If you're going deer hunting in North America, chances are you'll be hunting whitetail deer. It's easily the most popular form of hunting this part of the world has to offer, and rightfully so.
However, whether you're planning to hunt deer on private or public land, it won't be as easy as you might think. Some people even go years without shooting a deer on private land because they make simple mistakes.
More on the Whitetail Deer
Here are some tips you'll want to remember before you head to your hunting area for deer season this year.
Keep it legal
Before you even step foot outside the door, check with your local fish and wildlife agency to see when deer hunting season begins and ends.

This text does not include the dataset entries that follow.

Calculated properties

| Crystal | Symmetry | Theory | Result |
|---|---|---|---|
| Li2Ni3TiO8 | P2_12_12_1 | r2SCAN+U | Λ50 (r2SCAN+U phonon BTE, 300 K) 107.6 nm; r2SCAN+U BTE 4ph share of heat-carrying phonon scattering at T = 300 K 3.0 % |
| spinel Cu2GeO4 | I4_1/amd | r2SCAN+U | Λ50 (r2SCAN+U phonon BTE, 300 K) 69.6 nm; r2SCAN+U BTE 4ph share of heat-carrying phonon scattering at T = 300 K 11.3 % |
| beta-FeB4O7 | - | r2SCAN+U | Λ50 (r2SCAN+U phonon BTE, 300 K) 29.2 nm; r2SCAN+U BTE 4ph share of heat-carrying phonon scattering at T = 300 K 5.9 % |
| La3Mo2O10 | P1 | r2SCAN+U | Λ50 (r2SCAN+U phonon BTE, 300 K) 18.6 nm; r2SCAN+U BTE 4ph share of heat-carrying phonon scattering at T = 300 K 5.1 % |
| RbCrTiV2O8 | Cm | r2SCAN+U | Λ50 (r2SCAN+U phonon BTE, 300 K) 27.6 nm; r2SCAN+U BTE 4ph share of heat-carrying phonon scattering at T = 300 K 10.7 % |
| copper metagermanate | R-3 | r2SCAN+U | Λ50 (r2SCAN+U phonon BTE, 300 K) 39.6 nm; r2SCAN+U BTE 4ph share of heat-carrying phonon scattering at T = 300 K 28.3 % |
| Na2PbNiO4 | Pbcm | r2SCAN+U | Λ50 (r2SCAN+U phonon BTE, 300 K) 25.1 nm; r2SCAN+U BTE 4ph share of heat-carrying phonon scattering at T = 300 K 6.4 % |
| HfVO3 | Pnma | r2SCAN+U | Λ50 (r2SCAN+U phonon BTE, 300 K) 37.2 nm; r2SCAN+U BTE 4ph share of heat-carrying phonon scattering at T = 300 K 4.0 % |
| CaCuO2 | P4/mmm | r2SCAN+U | Λ50 (r2SCAN+U phonon BTE, 300 K) 9.6 nm; r2SCAN+U BTE 4ph share of heat-carrying phonon scattering at T = 300 K 15.0 %; relative increase in r²SCAN+U κph at T = 300 K with isotope scattering switched off 1.4 % |
| CdZn3Ni4Pd2Pt2O16 | C2 | r2SCAN+U | Λ50 (r2SCAN+U phonon BTE, 300 K) 236.8 nm; r2SCAN+U BTE 4ph share of heat-carrying phonon scattering at T = 300 K 3.5 %; proportion of r2SCAN+U κ_lat remaining with grain-boundary scattering in 50 nm grains at 300 K 26 % |
| Mg2VO3 | C2/m | r2SCAN+U | Λ50 (r2SCAN+U phonon BTE, 300 K) 51.0 nm; r2SCAN+U BTE 4ph share of heat-carrying phonon scattering at T = 300 K 5.3 % |
| monoclinic copper monoxide | C2/c | r2SCAN+U | Λ50 (r2SCAN+U phonon BTE, 300 K) 70.0 nm; r2SCAN+U BTE 4ph share of heat-carrying phonon scattering at T = 300 K 7.5 % |
| WSi2O6 | C2/c | r2SCAN+U | Λ50 (r2SCAN+U phonon BTE, 300 K) 17.2 nm; r2SCAN+U BTE 4ph share of heat-carrying phonon scattering at T = 300 K 14.0 % |
| Mg2FeSbO6 | R3 | r2SCAN+U | Λ50 (r2SCAN+U phonon BTE, 300 K) 69.4 nm; r2SCAN+U BTE 4ph share of heat-carrying phonon scattering at T = 300 K 3.0 % |
| Ca2ZnFeSi4O12 | C2 | r2SCAN+U | Λ50 (r2SCAN+U phonon BTE, 300 K) 14.8 nm; r2SCAN+U BTE 4ph share of heat-carrying phonon scattering at T = 300 K 7.6 % |
| Ta2V4O9 | P3c1 | r2SCAN+U | Λ50 (r2SCAN+U phonon BTE, 300 K) 121.8 nm; r2SCAN+U BTE 4ph share of heat-carrying phonon scattering at T = 300 K 2.8 %; proportion of r2SCAN+U κ_lat remaining with grain-boundary scattering in 50 nm grains at 300 K 35 % |
| nickel(II) stannate | R-3 | r2SCAN+U | Λ50 (r2SCAN+U phonon BTE, 300 K) 108.3 nm; r2SCAN+U BTE 4ph share of heat-carrying phonon scattering at T = 300 K 3.0 % |
| Hf2MoO6 | P-1 | r2SCAN+U | Λ50 (r2SCAN+U phonon BTE, 300 K) 73.7 nm; r2SCAN+U BTE 4ph share of heat-carrying phonon scattering at T = 300 K 2.4 % |
| perovskite cupric selenite | - | r2SCAN+U | Λ50 (r2SCAN+U phonon BTE, 300 K) 21.9 nm; r2SCAN+U BTE 4ph share of heat-carrying phonon scattering at T = 300 K 8.0 % |
| SrCu2O3 | Cmmm | r2SCAN+U | Λ50 (r2SCAN+U phonon BTE, 300 K) 18.9 nm; r2SCAN+U BTE 4ph share of heat-carrying phonon scattering at T = 300 K 6.3 % |
| Y2Cu2O5 | Pnma | r2SCAN+U | Λ50 (r2SCAN+U phonon BTE, 300 K) 76.4 nm; r2SCAN+U BTE 4ph share of heat-carrying phonon scattering at T = 300 K 5.0 % |
| Mg30NiCrO32 | P4/mmm | r2SCAN+U | Λ50 (r2SCAN+U phonon BTE, 300 K) 436.4 nm; r2SCAN+U BTE 4ph share of heat-carrying phonon scattering at T = 300 K 3.2 %; relative increase in r²SCAN+U κph at T = 300 K with isotope scattering switched off 3.1 % |
| Rb4Cu2HgO4 | Pmna | r2SCAN+U | Λ50 (r2SCAN+U phonon BTE, 300 K) 5.9 nm; r2SCAN+U BTE 4ph share of heat-carrying phonon scattering at T = 300 K 19.0 % |
| GdMo5O8 | P2_1/c | r2SCAN+U | Λ50 (r2SCAN+U phonon BTE, 300 K) 40.4 nm; r2SCAN+U BTE 4ph share of heat-carrying phonon scattering at T = 300 K 5.0 % |
| WMoO4 | Cmmm | r2SCAN+U | Λ50 (r2SCAN+U phonon BTE, 300 K) 71.3 nm; r2SCAN+U BTE 4ph share of heat-carrying phonon scattering at T = 300 K 3.3 % |
| mullite-type Bi2Fe4O9 | - | r2SCAN+U | Λ50 (r2SCAN+U phonon BTE, 300 K) 67.3 nm; r2SCAN+U BTE 4ph share of heat-carrying phonon scattering at T = 300 K 13.0 % |
| ferric antimonate | P2_1/c | r2SCAN+U | Λ50 (r2SCAN+U phonon BTE, 300 K) 55.1 nm; r2SCAN+U BTE 4ph share of heat-carrying phonon scattering at T = 300 K 3.6 % |
| Ba2Ca3Cu4HgO10 | P4/mmm | r2SCAN+U | Λ50 (r2SCAN+U phonon BTE, 300 K) 6.4 nm; r2SCAN+U BTE 4ph share of heat-carrying phonon scattering at T = 300 K 11.0 % |
| NiPtO3 | C2/m | r2SCAN+U | Λ50 (r2SCAN+U phonon BTE, 300 K) 40.9 nm; r2SCAN+U BTE 4ph share of heat-carrying phonon scattering at T = 300 K 7.8 % |
| CaVO2 | R-3m | r2SCAN+U | Λ50 (r2SCAN+U phonon BTE, 300 K) 50.5 nm; r2SCAN+U BTE 4ph share of heat-carrying phonon scattering at T = 300 K 5.3 % |
| CuMoO4-III | P-1 | r2SCAN+U | Λ50 (r2SCAN+U phonon BTE, 300 K) 23.1 nm; r2SCAN+U BTE 4ph share of heat-carrying phonon scattering at T = 300 K 15.1 % |
| double perovskite Ba2MnWO6 | Fm-3m | r2SCAN+U | Λ50 (r2SCAN+U phonon BTE, 300 K) 11.9 nm; r2SCAN+U BTE 4ph share of heat-carrying phonon scattering at T = 300 K 13.8 % |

Depending on the health and population of the state's herd, deer season can begin in early fall and end in late winter. You'll also want to make sure you know the limit of kills per hunter per day.
Keep in mind, the firearm you choose can also limit your hunting seasons. Bows and special firearms (usually muzzleloaders) often have different seasons assigned to them than the regular "rifle" seasons. Regulations on the type of ammunition used on deer are enforced as well.
You'll also want to make sure to obtain the proper hunting license from your state's wildlife agency.
Choose your hunting strategy
While the end result is ideally the same, there are multiple processes by which you can hunt and kill whitetails.
The most common way is by using a stand in a tree or a tower where you wait from a high vantage point for the deer to come to you. This is called stand hunting. The deer are usually attracted by planting (or in some states where it's legal, spreading) enticing food for them to eat, often called food plots.
During breeding seasons, hunters can use female scent to attract bucks to their stand's area. Patience and stealth are critical for this kind of hunting strategy.
Of course, there's more than one way to skin a cat, and the same goes for hunting deer.
Still hunting involves moving through the woods slowly on foot, following and tracking deer. Hunters take their time, stop frequently to listen and read signs to tell them where the big bucks are.
Tracking skills and knowing what to listen for are important in this method. Spot-and-stalk hunting is similar in that you slowly stalk the deer once you've spotted them.
Flushing deer from cover is known as a deer drive. This requires multiple hunters moving in a strategic way to flush deer out of the woods, and ideally other hunters waiting in the most likely exit routes.
Choose your tools wisely
Each weapon has pros and cons. Study them in depth before making your purchase.
You'll also want to take it out for practice at a shooting range before going whitetail deer hunting for the first time.
Are you going to use a bow, a crossbow, a rifle, a shotgun, a handgun or a muzzleloader? Some offer you more early-season opportunities, where some feature more power and accuracy.
In addition to your weapon of choice, make sure to bring the proper tools to aid in the hunt. Don't forget deer calls, camouflage clothing, treestands or blinds, and proper footwear.
Always make sure you check with your local wildlife agency for hunting rules and regulations.